Your objective: Word for word, transcribe the data below from the line with "PBE run on tetragonal" to the line with "PET-OMat-S (machine-learned potential)", keeping both of those lines.

Task input:
LDA run on orthorhombic TaVO5 [Pmc2_1] (remark: doubtful: it includes the strain energy of another functional's geometry) finished: formation energy = -2.78 eV/atom
SevenNet-0 (machine-learned potential) run on monoclinic Ag11CuSn4 [Pm], -2% biaxial strain in the (001) plane finished: energy relative to the unstrained cell = 2.555 meV/atom, mean in-plane stress, positive in tension = -1.029 GPa
PBE run on cubic Fe3PdN [Pm-3m] finished: bulk modulus = 197 GPa
PBEsol run on cubic lanthanum arsenide [F-43m] finished: shear modulus (Hill average) = 2.41 GPa, Young's modulus (Hill average) = 7.09 GPa, energy relative to the rocksalt structure = 570.5 meV/atom
PBE run on cubic Sr2HfSnO6 [Fm-3m], at 6 GPa finished: mean electron effective mass = 0.35 m_e
PBEsol run on orthorhombic CdIn [Pmmn], -4.5% biaxial strain in the (001) plane finished: density of states within about 0.2 eV of the Fermi level = 0.412 states/eV per atom, mean in-plane stress, positive in tension = -0.995 GPa
r²SCAN run on tetragonal CsLiCoF4 [P4/mmm], at 1.5 GPa finished: volume = 15.5 Å³/atom
SevenNet-0 (machine-learned potential) run on rhombohedral Na6PBi [R-3m] finished: volume = 25.3 Å³/atom
r²SCAN run on tetragonal K3NbO8 [I-42m], +3.6% biaxial strain in the (100) plane, other dimensions held finished: energy relative to the unstrained cell = 7.936 meV/atom, mean in-plane stress, positive in tension = 2.537 GPa
PBE run on tetragonal Ba2ZrTiO6 [P4mm] finished: volume = 14.2 Å³/atom
PET-OMat-S (machine-learned potential) run on orthorhombic Co3NiSi8 [Pmmm], +4.5% uniaxial strain along [100] finished: volume = 13.1 Å³/atom
PET-OMAD-S (machine-learned potential) run on monoclinic Al2B3N4Sb [Cm] finished: formation energy = -0.56 eV/atom
HSE06@PBE run on Ba2ZrPbO6 [Fm-3m] finished: calculated smallest direct gap = 4.139 eV
PBE+D3(BJ) run on MoCrO5S [Pm], -1% biaxial strain in the (001) plane finished: volume = 16.9 Å³/atom
LDA run on trigonal cadmium sulphide [P3m1] finished: mean electron effective mass = 0.11 m_e; vs experimental value: CdS (wurtzite, P63mc): electron mass 0.21 m_e (300 K)
PBEsol run on trigonal ordered Ge0.625Si0.375 [P3m1], -0.8% uniaxial strain along [11-20] (remark: without LO-TO splitting) finished: highest zone-center phonon frequency = 475 cm-1
PBEsol run on diamond cubic Si [Fd-3m] finished: volume = 20.0 Å³/atom; vs experimental value: volume 20.02 Å³/atom (300 K, diffraction)
PBE run on SrAg2ZrSe4 [Cmm2] finished: mean electron effective mass = 0.35 m_e
SevenNet-0+D3(BJ) (machine-learned potential) run on Be5ZnO6 [Cm], -1% biaxial strain in the (001) plane finished: volume = 7.5 Å³/atom
PBE run on K2SnBr6 [Fm-3m], at 2 GPa finished: mean electron effective mass = 0.26 m_e
PBE+U run on double perovskite Ca2FeReO6 finished: volume = 12.1 Å³/atom
PET-MAD-S 1.6 (machine-learned potential) run on hexagonal gallium arsenide [P6_3/mmc] finished: elastic Debye temperature = 189.3 K; vs experimental value: GaAs (F-43m): Debye temperature 360 K (effective value at 300 K)
LDA run on monoclinic PtPd2NiSi4 [Pm] finished: volume = 13.8 Å³/atom
PBEsol run on Pt10HgPbSi2 [Pmmm], -0.5% biaxial strain in the (100) plane finished: lattice constant a = 3.981 Å, lattice constant b = 7.125 Å, lattice constant c = 7.870 Å, density = 17.96 g/cm³, mean distance to the nearest neighbour = 2.539 Å, shortest distance from Pt to its first shell of neighbours = 2.426 Å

Written solution:
PBE run on tetragonal Ba2ZrTiO6 [P4mm] finished: volume = 14.2 Å³/atom
PET-OMat-S (machine-learned potential) run on orthorhombic Co3NiSi8 [Pmmm], +4.5% uniaxial strain along [100] finished: volume = 13.1 Å³/atom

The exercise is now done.